Think of PerfMon as a wide-angle lens looking at a very large picture, the very large picture being all the performance data available in Windows NT. You can bring many things into focus with the lens, and you can look at a large number of things. Some things you can even get a fairly close look at. If, however, you really need to zoom in on one specific detail, you probably need to switch to a macro zoom lens. In that case, PerfMon might not be the right tool to use.
So although PerfMon isn't everything to everyone, chances are it will be enough to at least point you in the right direction for what to do next. And for most monitoring tasks, it will be all you need. I know it works that way for me.
The first thing to understand about PerfMon is that it relays data to you in an orderly fashion. Because you can monitor so much information in a Windows NT system, it must have some structure; otherwise, you could never get through it all.
The highest-level item on which Windows NT reports performance is called an object, and objects are organized into counters. The counters actually convey the performance of a particular part of an object.
In fact, in its architecture, Windows NT is composed of many objects that represent system resources such as processes, physical devices, and memory. So, when you use PerfMon monitor performance in a Windows NT system, you are monitoring the behavior of its objects. Figure 21.1 shows a PerfMon screen with a counter of an object's Processor, System, Thread, and Memory displayed.

Exercise brief
According to the passage on PerfMon, what is the highest-level item on which Windows NT reports performance called?

Provided data
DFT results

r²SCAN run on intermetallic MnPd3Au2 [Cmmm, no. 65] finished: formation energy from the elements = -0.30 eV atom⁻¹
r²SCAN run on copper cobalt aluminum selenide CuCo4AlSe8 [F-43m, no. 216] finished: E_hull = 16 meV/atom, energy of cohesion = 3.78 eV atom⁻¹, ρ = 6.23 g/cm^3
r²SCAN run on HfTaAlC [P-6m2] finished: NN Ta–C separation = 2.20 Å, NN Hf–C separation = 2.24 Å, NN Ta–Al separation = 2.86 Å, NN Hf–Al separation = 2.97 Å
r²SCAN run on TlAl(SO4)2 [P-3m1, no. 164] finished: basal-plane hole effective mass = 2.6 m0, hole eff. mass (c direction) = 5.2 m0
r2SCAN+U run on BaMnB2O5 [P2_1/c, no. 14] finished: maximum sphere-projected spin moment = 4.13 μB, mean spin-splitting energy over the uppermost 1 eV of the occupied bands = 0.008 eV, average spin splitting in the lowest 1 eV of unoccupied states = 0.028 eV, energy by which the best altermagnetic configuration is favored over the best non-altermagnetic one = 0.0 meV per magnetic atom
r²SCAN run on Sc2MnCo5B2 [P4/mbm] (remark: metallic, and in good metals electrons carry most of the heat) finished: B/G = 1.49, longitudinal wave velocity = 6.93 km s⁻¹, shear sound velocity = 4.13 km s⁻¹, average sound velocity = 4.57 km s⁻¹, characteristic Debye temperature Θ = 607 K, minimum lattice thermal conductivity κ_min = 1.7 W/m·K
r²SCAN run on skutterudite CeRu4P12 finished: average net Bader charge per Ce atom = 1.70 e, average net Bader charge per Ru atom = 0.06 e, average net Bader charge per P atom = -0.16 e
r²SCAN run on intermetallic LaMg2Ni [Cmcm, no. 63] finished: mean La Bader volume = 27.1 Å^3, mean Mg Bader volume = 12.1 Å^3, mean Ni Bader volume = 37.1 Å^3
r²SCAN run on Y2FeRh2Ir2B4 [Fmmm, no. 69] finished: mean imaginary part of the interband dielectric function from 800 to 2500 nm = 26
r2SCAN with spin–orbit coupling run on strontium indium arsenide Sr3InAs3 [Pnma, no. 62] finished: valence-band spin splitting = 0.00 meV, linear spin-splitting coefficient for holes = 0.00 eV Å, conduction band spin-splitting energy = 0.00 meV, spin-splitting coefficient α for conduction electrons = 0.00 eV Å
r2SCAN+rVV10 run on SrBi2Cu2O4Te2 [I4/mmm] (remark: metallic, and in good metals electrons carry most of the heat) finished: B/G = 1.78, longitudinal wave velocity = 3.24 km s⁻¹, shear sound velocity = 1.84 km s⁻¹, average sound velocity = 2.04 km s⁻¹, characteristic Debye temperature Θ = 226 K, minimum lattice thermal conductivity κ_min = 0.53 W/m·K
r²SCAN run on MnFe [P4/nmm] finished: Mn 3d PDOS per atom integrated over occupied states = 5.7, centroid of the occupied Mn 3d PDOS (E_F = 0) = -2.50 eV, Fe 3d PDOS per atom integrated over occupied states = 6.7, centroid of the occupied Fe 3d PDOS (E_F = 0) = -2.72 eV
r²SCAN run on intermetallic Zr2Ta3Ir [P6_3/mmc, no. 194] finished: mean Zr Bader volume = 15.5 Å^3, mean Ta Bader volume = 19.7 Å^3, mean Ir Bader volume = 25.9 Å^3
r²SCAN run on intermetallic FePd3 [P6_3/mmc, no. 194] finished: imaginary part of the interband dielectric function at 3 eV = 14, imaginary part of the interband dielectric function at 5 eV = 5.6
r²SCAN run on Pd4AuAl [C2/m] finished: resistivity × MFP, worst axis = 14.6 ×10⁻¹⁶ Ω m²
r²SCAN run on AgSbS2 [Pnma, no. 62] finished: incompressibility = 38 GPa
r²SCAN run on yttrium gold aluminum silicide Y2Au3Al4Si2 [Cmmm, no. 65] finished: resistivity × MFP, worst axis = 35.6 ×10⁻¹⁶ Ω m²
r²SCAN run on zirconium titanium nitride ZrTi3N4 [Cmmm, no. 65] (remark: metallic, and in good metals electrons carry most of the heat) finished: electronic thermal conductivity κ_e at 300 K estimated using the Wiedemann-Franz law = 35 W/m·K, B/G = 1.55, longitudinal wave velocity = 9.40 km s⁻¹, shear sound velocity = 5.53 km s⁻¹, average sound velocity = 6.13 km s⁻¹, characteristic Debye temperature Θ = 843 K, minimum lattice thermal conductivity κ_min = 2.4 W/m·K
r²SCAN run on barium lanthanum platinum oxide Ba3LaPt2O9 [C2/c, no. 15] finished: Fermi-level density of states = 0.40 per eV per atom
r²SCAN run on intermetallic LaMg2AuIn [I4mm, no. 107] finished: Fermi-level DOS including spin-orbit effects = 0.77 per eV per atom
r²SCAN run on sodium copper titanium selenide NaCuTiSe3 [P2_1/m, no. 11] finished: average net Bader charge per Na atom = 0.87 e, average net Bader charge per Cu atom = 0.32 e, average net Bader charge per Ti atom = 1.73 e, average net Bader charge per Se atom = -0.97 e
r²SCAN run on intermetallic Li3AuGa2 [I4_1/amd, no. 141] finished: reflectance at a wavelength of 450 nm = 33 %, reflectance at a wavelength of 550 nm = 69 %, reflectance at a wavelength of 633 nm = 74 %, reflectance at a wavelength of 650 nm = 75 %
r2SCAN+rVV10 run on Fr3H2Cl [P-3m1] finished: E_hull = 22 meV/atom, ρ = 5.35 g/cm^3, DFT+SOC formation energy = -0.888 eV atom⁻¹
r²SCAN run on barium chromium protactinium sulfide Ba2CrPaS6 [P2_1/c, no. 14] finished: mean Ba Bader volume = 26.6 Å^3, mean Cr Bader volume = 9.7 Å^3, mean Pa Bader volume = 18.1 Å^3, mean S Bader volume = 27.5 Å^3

Answer space
It is called an object.